Xu was part of a team of 11 Chinese nationals,who were identified in 2018 for being involved in a long term plan to steal technology from the American aviation company GE Aviation and France’s Safran group. The two companies were working on a project aimed at enabling technology merger for a high grade engine product which the Chinese targeted.

According to the charges filed against Xu, he had specifically made attempts to steal technology related to GE Aviation’s exclusive composite aircraft engine fan, which no other company in the world has been able to duplicate.

The Chinese strategy for sensitive technology acquisition through acquisition of foreign companies has been in place since 2005 when China began to aggressively pursue the policy of targeting research based and tech innovation companies in Europe with an eye to acquire them by providing funding or by way of forming joint ventures with them. They even funded some of these institutions in facilitating experiments and research on various topics.

The “Made in China 2025” initiative by China provided the perfect alibi for making such moves.

Between 2016-18, more than 100 German companies were bought by Chinese enterprises, most of which are state-owned. Over a period of time, Chinese companies acquired more than 300 European companies besides setting up joint ventures with a similar number of companies. The Chinese have been gauging the economic curve in European nations and have smartly moved in for investing in companies or acquiring them when a company faces difficulties in sustaining itself due to numerous factors.

Most of these partnerships and buy offs have benefitted China in a significant manner with the Chinese defence and aviation industry gaining significantly by way of transfer of critical technology and knowledge. One can see a parallel growth between the tech acquisition pattern and the modernisation and growth of the Chinese defence industry, especially the aviation and space sectors. The virtual absence of any effective mechanism in the EU system to monitor the kind of technology being transferred in terms of their eventual utility by the Chinese further allowed such activity to take place unhindered.

A classic case of critical tech acquisition by China is the Chinese acquisition of the sensitive Austrian company FACC AG which manufactures composite material for use in the aviation industry.

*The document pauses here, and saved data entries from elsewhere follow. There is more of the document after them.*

N 2.819 7.643 2.815
N 7.639 7.641 2.813
N 2 0.408 4.407
N 6.824 0.408 4.41
N 0.41 2.819 4.412
N 5.231 2.819 4.408
N 2.001 5.228 4.407
N 6.823 5.228 4.407
N 0.407 7.641 4.404
N 5.227 7.642 4.409
Pt 0.001 0 4.818
Pt 4.821 0 4.818
Pt 2.41 2.408 4.821
Pt 7.234 2.408 4.82
Pt 0.002 4.82 4.817
Pt 4.822 4.82 4.819
Pt 2.408 7.231 4.816
Pt 7.231 7.231 4.815
N 4.414 1.999 5.226
N 9.236 2 5.228
N 2.82 4.412 5.227
N 7.642 4.412 5.227
N 4.411 6.821 5.227
N 9.233 6.822 5.221
N 2.818 9.231 5.225
N 7.643 9.232 5.228
N 2.003 2 6.822
N 6.825 1.998 6.822
N 0.412 4.414 6.818
N 5.229 4.41 6.821
N 1.998 6.824 6.822
N 6.823 6.823 6.818
N 0.407 9.236 6.823
N 5.227 9.229 6.818
Pt 2.413 0.004 7.236
Pt 4.822 2.408 7.23
Pt 9.64 2.402 7.228
Pt 2.411 4.822 7.229
Pt 7.233 4.817 7.227
Pt 0 7.231 7.233
Pt 4.819 7.231 7.228
Pt 7.239 9.638 7.226
N 4.412 0.407 7.638
N 9.228 0.411 7.623
N 2.822 2.819 7.639
N 7.646 2.817 7.639
N 4.412 5.228 7.64
N 9.233 5.231 7.637
N 2.818 7.642 7.641
N 7.642 7.64 7.637
N 2.033 0.419 9.224
N 6.823 0.4 9.236
N 0.404 2.813 9.235
N 5.228 2.819 9.228
N 1.999 5.23 9.231
N 6.824 5.223 9.224
N 0.41 7.617 9.222
N 5.229 7.642 9.23
Pt 4.821 -0.001 9.639
Pt 0.001 4.82 9.638
Pt 4.821 4.82 9.639
Pt 2.402 7.231 9.637
Pt 7.225 7.235 9.635
Pd 0 9.639 9.636

Pd in place of one Pt atom (N64PdPt31), relaxed in r2SCAN:
96
Lattice="9.6409 0 0 0 9.6409 0 0 0 9.6409" pbc="T T T"
Pd 0.004 0.005 0.005
Pt 4.825 0.005 0.005
Pt 2.414 2.413 0.006
Pt 7.237 2.414 0.006
Pt 0.005 4.826 0.005
Pt 4.826 4.826 0.005
Pt 2.412 7.237 0.005
Pt 7.236 7.238 0.004
N 4.416 2.004 0.415
N 9.236 2.013 0.416
N 2.825 4.416 0.416
N 7.645 4.417 0.415
N 4.415 6.826 0.414
N 9.239 6.833 0.41
N 2.816 9.241 0.413
N 7.635 9.235 0.418
N 2.005 2.007 2.006
N 6.826 2.006 2.006
N 0.415 4.416 2.004
N 5.236 4.416 2.005
N 2.004 6.828 2.006
N 6.825 6.827 2.005
N 0.416 9.235 2.015
N 5.234 9.237 2.005
Pt 2.413 0.007 2.414
Pt 7.236 0.005 2.413
Pt 0.006 2.414 2.413
Pt 4.826 2.415 2.415
Pt 2.415 4.827 2.415
Pt 7.236 4.826 2.414
Pt 0.005 7.237 2.414
Pt 4.825 7.237 2.415
N 4.415 0.416 2.825
N 9.239 0.411 2.815
N 2.827 2.826 2.825
N 7.648 2.825 2.824
N 4.416 5.236 2.825
N 9.237 5.235 2.824
N 2.826 7.647 2.824
N 7.646 7.645 2.824
N 2.005 0.415 4.414
N 6.826 0.413 4.414
N 0.415 2.827 4.415
N 5.235 2.827 4.416
N 2.006 5.236 4.414
N 6.827 5.234 4.413
N 0.413 7.647 4.416
N 5.234 7.647 4.416
Pt 0.004 0.005 4.825
Pt 4.825 0.005 4.826
Pt 2.415 2.415 4.826
Pt 7.237 2.414 4.826
Pt 0.006 4.826 4.825
Pt 4.827 4.827 4.827
Pt 2.414 7.236 4.826
Pt 7.234 7.235 4.825
N 4.417 2.005 5.235
N 9.237 2.004 5.234
N 2.825 4.417 5.236
N 7.646 4.415 5.236
N 4.415 6.826 5.235
N 9.236 6.825 5.234
N 2.824 9.238 5.236
N 7.645 9.236 5.236
N 2.004 2.007 6.827
N 6.825 2.005 6.827
N 0.415 4.415 6.826
N 5.235 4.415 6.827
N 2.003 6.827 6.826
N 6.825 6.826 6.826
N 0.41 9.239 6.836
N 5.235 9.235 6.826
Pt 2.413 0.006 7.237
Pt 7.237 0.004 7.237
Pt 0.004 2.412 7.236
Pt 4.826 2.414 7.236
Pt 2.415 4.826 7.237
Pt 7.236 4.826 7.235
Pt 0.003 7.237 7.237
Pt 4.825 7.235 7.235
N 4.415 0.414 7.646
N 9.233 0.416 7.635
N 2.826 2.825 7.646
N 7.647 2.824 7.646
N 4.415 5.235 7.646
N 9.236 5.235 7.645
N 2.825 7.646 7.645
N 7.647 7.645 7.645
N 2.015 0.416 9.233
N 6.834 0.411 9.238
N 0.411 2.818 9.24
N 5.234 2.826 9.238
N 2.006 5.235 9.236
N 6.826 5.235 9.234
N 0.415 7.637 9.234
N 5.234 7.648 9.236

Pd in place of one Pt atom (N64PdPt31, charge -1, atomic moments summing to 0.9 μB), relaxed in r2SCAN:
96
Lattice="9.6409 0 0 0 9.6409 0 0 0 9.6409" pbc="T T T"
N 4.411 2 0.405
N 9.231 2.013 0.403
N 2.82 4.415 0.407
N 7.642 4.412 0.401
N 4.413 6.825 0.406
N 9.238 6.831 0.403
N 2.809 9.238 0.408
N 7.637 9.233 0.402
N 2.001 2.001 1.999
N 6.825 2.003 1.99
N 0.41 4.411 1.993
N 5.231 4.415 1.995
N 2 6.826 2.002
N 6.825 6.826 1.994
N 0.419 9.226 2.031
N 5.233 9.236 1.994
Pt 2.407 0.003 2.416
Pt 7.238 0.002 2.396
Pt 0.005 2.409 2.397
Pt 4.825 2.411 2.403
Pt 2.41 4.825 2.405
Pt 7.233 4.822 2.402
Pt 0.004 7.237 2.413
Pt 4.824 7.235 2.405
N 4.418 0.415 2.814
N 9.238 0.407 2.817
N 2.822 2.821 2.815
N 7.647 2.821 2.808
N 4.412 5.234 2.815
N 9.231 5.227 2.813
N 2.823 7.644 2.82
N 7.644 7.645 2.813
N 2.001 0.411 4.409
N 6.822 0.411 4.402
N 0.412 2.824 4.404
N 5.232 2.824 4.405
N 2.001 5.233 4.406
N 6.824 5.232 4.403
N 0.408 7.643 4.409
N 5.228 7.646 4.407
Pt 0.001 0.004 4.815
Pt 4.821 0.003 4.816
Pt 2.411 2.412 4.818
Pt 7.234 2.413 4.812
Pt 0.002 4.823 4.815
Pt 4.822 4.824 4.816
Pt 2.408 7.233 4.82
Pt 7.229 7.234 4.814
N 4.414 2.002 5.224
N 9.234 2.004 5.22
N 2.82 4.415 5.228
N 7.643 4.414 5.225
N 4.411 6.824 5.226
N 9.23 6.823 5.224
N 2.82 9.235 5.23
N 7.641 9.234 5.222
N 1.998 2.002 6.817
N 6.822 2.004 6.812
N 0.411 4.419 6.816
N 5.23 4.413 6.817
N 1.997 6.827 6.823
N 6.822 6.826 6.817
N 0.402 9.241 6.814
N 5.223 9.233 6.817
Pt 2.404 0.006 7.235
Pt 7.235 0.003 7.215
Pt 4.821 2.412 7.226
Pt 9.64 2.409 7.215
Pt 2.41 4.826 7.227
Pt 7.232 4.822 7.225
Pt 4.819 7.235 7.227
Pt 9.639 7.237 7.233
N 4.408 0.412 7.637
N 9.221 0.422 7.599
N 2.818 2.821 7.637
N 7.644 2.822 7.629
N 4.411 5.233 7.638
N 9.232 5.234 7.637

The company has been the primary supplier of such products to Boeing, Airbus, Bombardier and a number of other aviation manufacturers.

In 2009, after consistent efforts China’s Xi’an Aircraft Industry (Group) company Ltd became the majority owner of the Austrian aviation supplier FACC AG. This enabled the Chinese company access to critical aviation technology including the sensitive composite material manufactured by the company that lightens the overall weight of an aircraft body several folds. One witnessed significant growth in the Chinese aviation industry soon after, especially 2012 onwards.

However, FACC also learnt that doing business with the Chinese could eventually turn out to be damaging as in 2016 the company suffered an e mail fraud sourced by a Hong Kong-based Chinese which led to a loss of Euro 50 million to the company. The scam known as the “fake president incident” where a top executive of a company ostensibly receives a mail from his superior to transfer certain funds to an outside institution, led to the removal of the then CEO and CFO of FACC Walter Stephan.

In this time and age of stiff challenges that china faces on all fronts from the West and keeping in line with Xi Jinping’s policy of building a confident and assertive China, one would see more aggressive means of acquisition of technology by China which could possibly involve more disingenuous means of tech acquisition than already practiced which the gate keepers in most countries might not be aware of or prepared for.

The recognition by the Chinese state of those capable of facilitating technology and knowledge transfer through stealth means with state honours and other benefits remains a crucial factor in building a strong and robust army of such individuals who would continue to innovate and grow in the field of Tech Acquisition through Stealth Means. Regulatory and monitoring authorities world over would have to remain alert to these realities in times to come.